● Exercise requirements
Copy each line of the records that contains the word "diffraction".

● Dataset excerpts
++++++++

Calculated properties

| Crystal | Space group | Theory | Remark | Result | experimental value |
|---|---|---|---|---|---|
| alpha-Bi2O3 | P21/c | MACE-MPA-0 (a learned potential that was trained on PBE), at its own relaxed structure and not DFT's | - | formation enthalpy -1.18 eV/atom | formation enthalpy = -570.7 kJ/mol (298 K, Kubaschewski thermochemical tables) |
| EuIr$_{2}$Si$_{2}$ | I4/mmm, No. 139 | r²SCAN | - | formation enthalpy -1.06 eV/atom | - |
| monoclinic CuF$_{2}$ | - | r2SCAN0 | in its own antiferromagnetic order | net magnetic moment μ 0.00 Bohr magnetons per atom | - |
| Ni31Si12 | P321 | PBE+D3 | - | C$_{33}$ 330 GPa; C$_{44}$ 66.9 GPa; C$_{66}$ 79.4 GPa | - |
| BaGa4Se7 | Pc | PBE | - | formation enthalpy -0.88 eV/atom | - |
| Pb$_{5}$S$_{2}$I$_{6}$ | C2/m, No. 12 | PBE | - | formation enthalpy -0.61 eV/atom | - |
| chalcopyrite CdSnAs$_{2}$ | I$\bar{4}$2d, No. 122 | AM05 | - | C$_{33}$ 72.5 GPa; C$_{44}$ 33.6 GPa; C$_{66}$ 33.2 GPa | - |
| BaNiF4 | Cmc21 | RPBE | - | a-axis length 4.255 Å; unit-cell edge length b 15.241 Å; lattice parameter c 5.971 Å | a = 4.159, b = 14.492, c = 5.808 Å (296 K, diffraction, on the paper's own axes) |
| B2 RuGa | Pm$\bar{3}$m, No. 221 | LAK | - | local spin moment on Ru 0.30 μB | - |
| kesterite Cu2ZnGeS4 | - | r2SCAN+D4 | - | calculated energy gap 1.07 eV | band gap = 2.25 eV (single crystal, spectroscopic ellipsometry at room temperature) |
| rock-salt CdO | - | MS2 | - | a-axis length 4.695 Å | a = 4.695 Å (rock salt, X-ray diffraction) |
| cubic CoSe2 | Pa-3 | AM05 | - | a-axis length 5.727 Å | a = 5.85 Å (C2 (pyrite type)) |
| KInS$_{2}$ | C2/c, No. 15 | PBE0 | - | calculated minimum direct band gap 3.90 eV | - |
| sperrylite (PtAs$_{2}$) | - | HSE06, corrected for spin-orbit coupling | - | formation enthalpy -0.65 eV/atom | formation enthalpy = -175.7 kJ/mol, or -0.6071 eV/atom (powder, 298 K, torsion effusion decomposition pressures) |
| CrOCl | Pmmn, No. 59 | r2SCAN+D3 | - | formation enthalpy -2.04 eV/atom | formation enthalpy = -139 kcal/mol |
| FeGe(OH)$_{6}$ | P1, No. 1 | PBE+D3 | D3 may have made this false | net magnetic moment μ 0.29 Bohr magnetons per atom | - |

++++++++

● Response to this task
| BaNiF4 | Cmc21 | RPBE | - | a-axis length 4.255 Å; unit-cell edge length b 15.241 Å; lattice parameter c 5.971 Å | a = 4.159, b = 14.492, c = 5.808 Å (296 K, diffraction, on the paper's own axes) |
| rock-salt CdO | - | MS2 | - | a-axis length 4.695 Å | a = 4.695 Å (rock salt, X-ray diffraction) |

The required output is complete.